Sierra Wireless has come a long way
Perhaps the most logical argument stems from the fact that Sierra Wireless stock has risen so much, so quickly. As of this writing, shares trade at a lofty 62 times trailing-12-month earnings -- though they also look more reasonable at around 24 times this year's expected earnings, assuming the company is able to sustain its recent momentum.
So what could throw a wrench in that momentum? For one, watch for any hiccups in demand from customers in the aforementioned OEM solutions business, where sales climbed 10% year over year and comprised around 82% of total revenue last quarter.
To be fair, Sierra Wireless benefited from a nicely diversified base of customers and programs last quarter. The company credited OEM growth to improved demand across multiple segments, including automotive, energy, payments, mobile computing, and networking. So it would probably take something like broader economic weakness -- similar to the macro headwinds that held back its growth for much of last year -- to put a chink in Sierra Wireless' OEM armor going forward.
Acquisitive margin headwinds
Next, investors should watch whether Sierra Wireless can improve gross margin, specifically in the promising Enterprise Solutions segment. Last quarter, Enterprise Solutions gross margin fell slightly on a year-over-year basis to 48.3% -- below their stated goal for the segment of at least 50% -- primarily as a result of the contributions from the company's acquisition of in-vehicle cellular device specialist GenX mobile in last year's third quarter.
For now, Sierra Wireless is using GenX mobile's telematics expertise to improve the capabilities of its popular AirLink product line. And in recent quarters it has also invested resources toward the integration of GenX into the broader business in the form of higher production capacity, as well as integrating Sierra Wireless' own embedded modules into its telematics and asset tracking device roadmap.
When asked about their declining enterprise margins during Sierra Wireless' first-quarter 2017 conference call in May, CFO Dave McLennan elaborated, "As we continue integration, we certainly hope to improve those margins, but that is the main driver of the impact."
Impending cloud and connectivity growth?
Finally, revenue from Sierra Wireless' smaller cloud and connectivity services business -- which was included under enterprise solutions until late 2015 -- climbed just 2.1% year over year (up 4.4% at constant currency) last quarter to $7.1 million. This revenue primarily came from recurring services, and Sierra Wireless' primary focus for cloud and connectivity right now is acquiring new customers and expanding its program pipeline to drive growth over the longer term.

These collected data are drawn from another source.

We ran rev-vdW-DF2 on the (11-20) facet of B1 In1 N1 Sb1 (P3m1) (5.4 Å thick) and found that its density of electronic states g(E) within roughly 0.2 eV on either side of the Fermi level is 0.275 states/eV per atom.
We ran WC on the (11-20) surface of CuAl (R-3m) (5.5 Å film) (remark: doubtful) and found that its density of electronic states g(E) within roughly 0.2 eV on either side of the Fermi level is 0.413 states/eV per atom.
When Al1 As1 In1 Sb1 (R3m) is calculated with PBEsol, the density of electronic states g(E) within roughly 0.2 eV on either side of the Fermi level is 0.446 states/eV per atom and the average v_F is 8.066 10⁵ m/s.
We ran r2SCAN on the (110) facet of Al3 Cu1 Ir1 Ni1 (P4mm) (8.4 Å thick) and found that its density of electronic states g(E) within roughly 0.2 eV on either side of the Fermi level is 0.381 states/eV per atom.
When the (100) facet of Ni3 Sn1 (Pmmn) (10.5 Å thick) is calculated with PBEsol (remark: doubtful), the density of electronic states g(E) within roughly 0.2 eV on either side of the Fermi level is 0.934 states/eV per atom.
We ran PBE on the (110) facet of L10-ordered MnGa (11.5 Å thick) and found that its density of electronic states g(E) within roughly 0.2 eV on either side of the Fermi level is 0.658 states/eV per atom and its maximum site-projected spin moment is 3.141 μ_B.
We ran rev-vdW-DF2 on the (010) facet of nickel trialuminide (C2/m) (8.3 Å thick) and found that its density of electronic states g(E) within roughly 0.2 eV on either side of the Fermi level is 0.409 states/eV per atom.
When an isolated sheet of arsenolamprite (arsenic) (4-layer-thick film) is calculated with PBE+D3(BJ), the density of electronic states g(E) within roughly 0.2 eV on either side of the Fermi level is 0.077 states/eV per atom.
We ran PBEsol on a slab model of the (010) surface of Ni1 Pt1 Si2 (ca. 12 Å thick, in the ordered crystal's own setting, outermost Pt sites occupied by Co) and found that its density of electronic states g(E) within roughly 0.2 eV on either side of the Fermi level is 0.462 states/eV per atom.
When the (0001) surface of hcp Zn (P63/mmc) (7.0 Å film) is calculated with revPBE (remark: doubtful: the k-mesh, or the interpolation on it, may be too coarse), the density of electronic states g(E) within roughly 0.2 eV on either side of the Fermi level is 0.255 states/eV per atom.
We ran rSCAN on Cu1 Ge2 Ir1 (Pnnm) and found that its density of electronic states g(E) within roughly 0.2 eV on either side of the Fermi level is 0.333 states/eV per atom.
When orthorhombic NiGe (Pnma) is calculated with revPBE, the density of electronic states g(E) within roughly 0.2 eV on either side of the Fermi level is 0.271 states/eV per atom.
When the (001) facet of beta-iron monoboride (Pnma) (7.9 Å thick) is calculated with LDA, the density of electronic states g(E) within roughly 0.2 eV on either side of the Fermi level is 0.762 states/eV per atom, the spin polarisation in the vicinity of the Fermi level is -51.91 % and the maximum site-projected spin moment is 1.703 μ_B.
When L11 PtCu (R-3m) is calculated with PBEsol, the density of electronic states g(E) within roughly 0.2 eV on either side of the Fermi level is 0.418 states/eV per atom and the average v_F is 7.453 10⁵ m/s.
When Mo2 Ta1 W2 (Fmm2) is calculated with PBE, the density of electronic states g(E) within roughly 0.2 eV on either side of the Fermi level is 0.463 states/eV per atom.
We ran PBEsol on the (110) facet of CuAu-type NiPt (5.7 Å thick) and found that its density of electronic states g(E) within roughly 0.2 eV on either side of the Fermi level is 1.752 states/eV per atom, its spin polarisation in the vicinity of the Fermi level is -39.90 % and its maximum site-projected spin moment is 0.800 μ_B.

During last quarter's call, CEO Jason Cohenour told investors, "[W]e're working very hard to drive the overall mix of the business to favor higher growth in both enterprise and cloud and connectivity."
However, we've yet to see those customers and that pipeline begin to yield fruit in terms of sustained, profitable growth. That's not a problem right now, of course, in these early stages. But if this budding segment fails to gain traction in the coming quarters, I suspect the market's resulting skepticism may not be kind to the price of Sierra Wireless shares.
In the end, I'll admit it's difficult to build a true bear case for Sierra Wireless stock, as the company's recent performance shows it is perfectly positioned to play a central role in the burgeoning Internet of Things industry. But if it suffers any setbacks in the above-mentioned areas, I won't be surprised if the stock pulls back from here.